I hope you won't try to solve the differential equation from scratch!${}^{1}$
If you just plug in the given $x(t)$ into the equation, what do we get? \begin{align*} x(t) & = a\sin(t) + b\cos (t)\\ x'(t) &= a\cos(t) - b\sin(t)\\ x''(t) &= -a\sin(t) -b\cos(t)\\ \frac{d^2 x}{dt^2} - \frac{dx}{dt} - x &= (-a\sin t-b\cos t) - (a\cos t - b\sin t) - (a\sin t + b\cos t)\\ &= (-2a+b)\sin t + (-2b-a)\cos t. \end{align*} Since you know that this is a solution, you should get $\cos t$. That tells you something about the coefficients of $\sin t$ and $\cos t$ that you got by plugging in. Does it look like a system of linear equations?
${}^1$: Happens every semester that I teach Calculus II; the book has early mention of Differential Equations as something integrals will be good for, but the students don't have the tools yet to solve even the most simple differential equations.
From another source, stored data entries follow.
Computed values

Mg4PtPdGe2 [P-6m2], (11-20) surface, 6.6 Å film by DFT-r2SCAN -> density of states within about 0.2 eV of the Fermi energy 0.422 states/eV per atom
In3Mg4 [No. 176], (0001) facet, 10.6 Å slab by DFT-HSE06 (remark: doubtful) -> density of states within about 0.2 eV of the Fermi energy 0.259 states/eV per atom
BaIrIn2 [Cmcm], (110) surface, 4.1 Å film by DFT-HSE06 -> density of states within about 0.2 eV of the Fermi energy 0.378 states/eV per atom
alpha-FeSi2, (110) facet, 9.5 Å slab by DFT-PBEsol -> density of states within about 0.2 eV of the Fermi energy 0.531 states/eV per atom
Zn2CuTa [No. 99], (110) facet, 4.0 Å slab by DFT-HSE06 -> density of states within about 0.2 eV of the Fermi energy 0.370 states/eV per atom
CaGe2P2 [No. 166] by DFT-r2SCAN -> density of states within about 0.2 eV of the Fermi energy 0.062 states/eV per atom
NbV4Mn5 [P4/mmm], (101) surface, 8.5 Å film by DFT-PBEsol -> density of states within about 0.2 eV of the Fermi energy 0.891 states/eV per atom
SnPd2La2 [No. 127], (100) facet, 11.7 Å slab by DFT-HSE06 -> density of states within about 0.2 eV of the Fermi energy 0.435 states/eV per atom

DFT results

| Compound | Case | Functional | Remark | Log10 of the reverse rate constant in s⁻¹ (250 °C) |
|---|---|---|---|---|
| bare W(110) slab | reaction HfCp(NMe2)3 → C11H22HfN3* + H* (by C-H scission; HfCp(NMe2)3 = (cyclopentadienyl)tris(dimethylamido)hafnium) at a full inhibitor layer of ethanethiol (bound by EtSH → C2H5S* + ½ H2; 6.1 per nm²), 1.48 nm² supercell, gas pressure 10 Pa | transition-state theory on r²SCAN+rVV10 | not checked against measurements; a product has no bond to the surface, and might desorb; an unconfirmed saddle; with estimated vibrations | -4.0 |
First-principles data

## PbPo2Sn(11-20) surface in R-3m, 9.2 Å thick
PBEsol results
ionization potential: 4.37 eV

## KAcSeTe in R3m, (11-20) surface, 7.0 Å film
PBEsol results
ionization potential: 4.07 eV

## CdCu2In2Se5(010) surface in Cm, 4.1 Å thick
HSE06 results
ionization potential: 5.51 eV

## CuBiO3, (001) film, about 13 Å thick (on the ordered crystal's own axes)
HLE16 results
ionization potential: 6.76 eV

Task: estimate the rVV10 result for monoclinic Mo2S5SeSn (No. 8) (-3% equibiaxial strain in (001)).
Answer: volume per atom 20.5 Å³/atom

Q: What does DFT (PBEsol) give for BaCaGe4O10 (P1)?
A: The volume per atom is 12.0 Å³/atom.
Calculated properties

CuSH [P2_1, no. 4] by r²SCAN+rVV10 => E_f -0.2 eV/atom
Th4Sb2AsP [P2/m, no. 10] by r²SCAN+rVV10 => real part of the relative permittivity at 633 nm 4.7, imaginary part of the relative permittivity at 633 nm 6.1
TlBi2Cl7 [P-1] by r²SCAN+rVV10 shifted to the HSE06 gap => zero-frequency electronic refractive index 2.12, optical dielectric constant 4.48, RI at 589 nm 2.20, birefringence in the long-wavelength limit 0.033, double refraction for 589 nm light 0.036, Abbe coefficient 19
PmZnSbO [P4/nmm] by r2SCAN meta-GGA => energy offset between the first and second valence bands 0.00 eV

DFT results

compound	symmetry	system	method	remark	result
Ba3Bi4O12	Im-3	neutral O interstitial, 38-atom cell	HSE06	-	DOS within ~0.4 eV of EF 0.057 states/eV per atom
Bi4STe4Se	Cm	-	r2SCAN+D3(BJ)	-	E_f -0.32 eV per atom
CaAg2Ga	R-3m	(10-10)-oriented surface, 3.9 Å film	PBEsol	-	workfunction 3.33 eV
VRuGa	I4mm	(110)-oriented surface, 10.6 Å film	r2SCAN	-	surface energy γ 1.80 J/m^2
MnFeAl4	P4/mmm	-	PBEsol	-	DOS within ~0.2 eV of EF 0.381 states/eV per atom; near-EF spin polarization -73.46 %; isotropic shear modulus μ (Hill approximation) 103.0 GPa; polycrystalline Young's modulus (Hill) 252.3 GPa; elastic tensor component C11 243.3 GPa; elastic tensor component C12 121.2 GPa
MgZn5S5Se	R3m	neutral S vacancy (site 4 of 5), 36-atom cell, from the pure elements	SCAN+rVV10	doubtful: it includes the strain energy of another functional's geometry	formation enthalpy 4.57 eV
Nb14WZn	P4/mmm	neutral vacant niobium site (Va_Nb) (site 1 of 5), 32-atom cell	HSE06	-	DOS within ~0.4 eV of EF 0.902 states/eV per atom
CsPH	P1	neutral H vacancy (3-fold site), 36-atom cell	HSE06	-	average outward displacement of the defect's nearest neighbors 0.028 Å; largest atomic shift in the host crystal 0.140 Å
TiNi2Sn	Fm-3m	-	r2SCAN	-	DOS within ~0.4 eV of EF 0.614 states/eV per atom
Ta5Ru	Cmmm	(010)-oriented surface, 13.7 Å film	r2SCAN	-	surface energy γ 2.83 J/m^2
ScFeAl	Amm2	neutral vacant iron site (Va_Fe) (site 2 of 3), 36-atom cell, from the pure elements	PBEsol	-	formation enthalpy 1.31 eV
In3Al2N3As2	Cm	neutral vacant indium site (Va_In) (site 2 of 3), 30-atom cell, from the pure elements	r2SCAN+SOC	doubtful: it includes the strain energy of another functional's geometry	formation enthalpy 4.09 eV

Simulation summary

Compound & Space group & Theory & Absorptive part ε2 of the interband dielectric function averaged from 800 to 2500 nm \\
\hline
rhombohedral Ti₅Sn₂C₃ & R3̄m & r2SCAN & 30 \\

First-principles data

formula & case & theory & remark & electric quadrupole coupling constant C_Q of the ²H nucleus [MHz] & asymmetry ηQ of the quadrupole coupling tensor \\
\hline
amorphous ternary oxide containing indium and zinc in a mole ratio of 2 to 1 & H atom (of a hydroxyl; nearest O at 0.979 and 2.04 Å; its O has In at 2.19 Å (which has 5 O), In at 2.25 Å (6 O), In at 2.42 Å (6 O)) at an O vacancy holding two H (charge +2; as one H on metal and a hydroxyl; the missing O was bonded to 4 In; nearest metals In at 2.1 Å, In at 2.2 Å, In at 2.7 Å, In at 3.1 Å and In at 3.5 Å) & LAK on r2SCAN geometries & such values missed their lab check, which had only other elements; a learned potential made the glass & 0.254 & 0.09 \\
amorphous ternary oxide containing indium and zinc in a mole ratio of 1 to 3 & H atom (neighbours Zn at 1.71 Å (which has 3 O), Zn at 1.72 Å (3 O); nearest O at 2.79 and 2.88 Å) at an O vacancy holding one H (charge -1; as H on metal; the missing O was bonded to 1 In and 3 Zn; nearest metals Zn at 2.0 Å, Zn at 2.1 Å, Zn at 2.4 Å, In at 2.5 Å and Zn at 3.1 Å) & LAK on r2SCAN geometries & such values missed their lab check, which had only other elements; a learned potential made the glass; it may ionize in a larger cell; metals trap two of the electrons, and in HSE06 such forms are almost never as stable as charge +1; includes a lasting rearrangement of the glass & 0.042 & 0.77 \\
non-crystalline In–Ga–Zn oxide with [In]:[Ga]:[Zn] = 2:1:2 & H atom (neighbours In at 1.84 Å (which has 5 O), In at 2.23 Å (5 O); nearest O at 2.63 and 2.82 Å) at an O vacancy holding one H (charge -1; as H on metal; the missing O was bonded to 2 In and 2 Zn; nearest metals In at 2.2 Å, In at 2.2 Å, Zn at 2.5 Å, Zn at 2.9 Å and Zn at 3.0 Å) & HSE06 on r2SCAN geometries & such values missed their lab check, which had only other elements; a learned potential made the glass; it may ionize in a larger cell; metals trap two of the electrons, and in HSE06 such forms are almost never as stable as charge +1; includes a lasting rearrangement of the glass & 0.035 & 0.72 \\
non-crystalline In–Ga–Zn oxide with [In]:[Ga]:[Zn] = 1:4:1 & H atom (neighbours Ga at 1.56 Å (which has 3 O); nearest O at 2.56 and 2.59 Å) at an O vacancy holding one H (charge -1; as H on metal; the missing O was bonded to 1 In and 2 Ga; nearest metals Ga at 1.4 Å, In at 1.9 Å, Ga at 2.1 Å, In at 3.4 Å and Ga at 3.5 Å) & LAK on r2SCAN geometries & such values missed their lab check, which had only other elements; a learned potential made the glass; metals trap two of the electrons, and in HSE06 such forms are almost never as stable as charge +1 & 0.077 & 0.06 \\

Calculated properties

crystal & symmetry & method & heat of formation [eV per atom] & experiment \\
\hline
orthorhombic CsMnAuTe$_{2}$ & Cmme & r²SCAN+rVV10 & -0.73 & - \\
LiYCu2Al2 & Cmmm & DFT-r2SCAN & -0.35 & - \\
tetragonal Li$_{3}$Pt$_{2}$Bi$_{2}$ & P-4m2 & r²SCAN+rVV10 & -0.50 & - \\
PdBi & Cmcm & DFT-PBE & -0.29 & - \\
orthorhombic LiI·H$_{2}$O & Pmm2 & vdW-DF3-opt2 & -1.14 & LiI(H2O)1 (phase not stated): formation enthalpy = -141.09 kcal/mol, or -1.2237 eV/atom (298 K) \\
monoclinic Sr$_{2}$GeS$_{4}$ & P2$_{1}$ & r²SCANh & -1.66 & - \\
orthorhombic Nd$_{2}$TiO$_{2}$Se$_{3}$ & Cmcm & DFT-r2SCAN & -2.60 & - \\
trigonal molybdenum sulfoselenide (MoSeS) & P-3m1 & HSE06+D3 & -0.86 & - \\
Li2InGaO4 & Pc & r²SCAN+rVV10 & -2.08 & - \\
trigonal Sc$_{6}$Rh$_{30}$Ge$_{19}$ & P-3 & DFT-r2SCAN & -0.73 & - \\
rhombohedral BeB$_{2}$N$_{2}$ & R-3m & DFT-r2SCAN & -0.53 & - \\
trigonal Pb$_{3}$Zn$_{4}$S$_{4}$ & P3m1 & DFT-PBEsol & -0.50 & - \\
hexagonal NdPtSb & P6$_{3}$mc & r²SCAN+rVV10 & -1.26 & - \\
GaCl & Fm-3m & r²SCAN+D3 & -0.72 & - \\
monoclinic (NO$_{2}$)ClF$_{4}$ & C2/m & r²SCAN+D4 & -0.59 & - \\
Zr5Ir3P & P63/mcm & DFT-r2SCAN & -0.94 & - \\
cubic PbPoF$_{6}$ & Fm-3m & r²SCAN+rVV10 & -2.38 & - \\
triclinic CuGa$_{2}$Si$_{2}$As$_{5}$ & P1 & DFT-HSE06 & -0.24 & - \\
LiCu2VS4 & P-42m & DFT-PBEsol & -0.77 & - \\
Ti3VSn2N2 & P3m1 & DFT-r2SCAN & -1.04 & - \\
ThBi3Te & P4/nmm & vdW-DF-cx & -0.48 & - \\
Nb10O23I4 & Cmm2 & r²SCAN+rVV10 & -2.60 & - \\
beta-GaO(OH) & Pmn21 & r²SCAN+rVV10 & -1.77 & GaO(OH) (Pnma): formation enthalpy = -705.1 kJ/mol (powder, from solubility measurements and heat-capacity entropy) \\
AgAuO2 & C2/m & DFT-HSE06 & -0.02 & - \\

A few problems ask the students to verify that a certain function is a solution, or to find conditions on certain parameters for a given function to be a solution, and invariably 99% of the students have a pavlovian response and try to solve the given equation and if successful compare the solution they find with the given solution, instead of simply plugging in the given answer to check if it works. This happens even though I tell them that to check something is a solution you don't need to solve, even though I do examples on the board before the homework is due, even though I give them quiz problems that specifically say things like "even though you cannot yet find the general solution to this equation"... Sigh.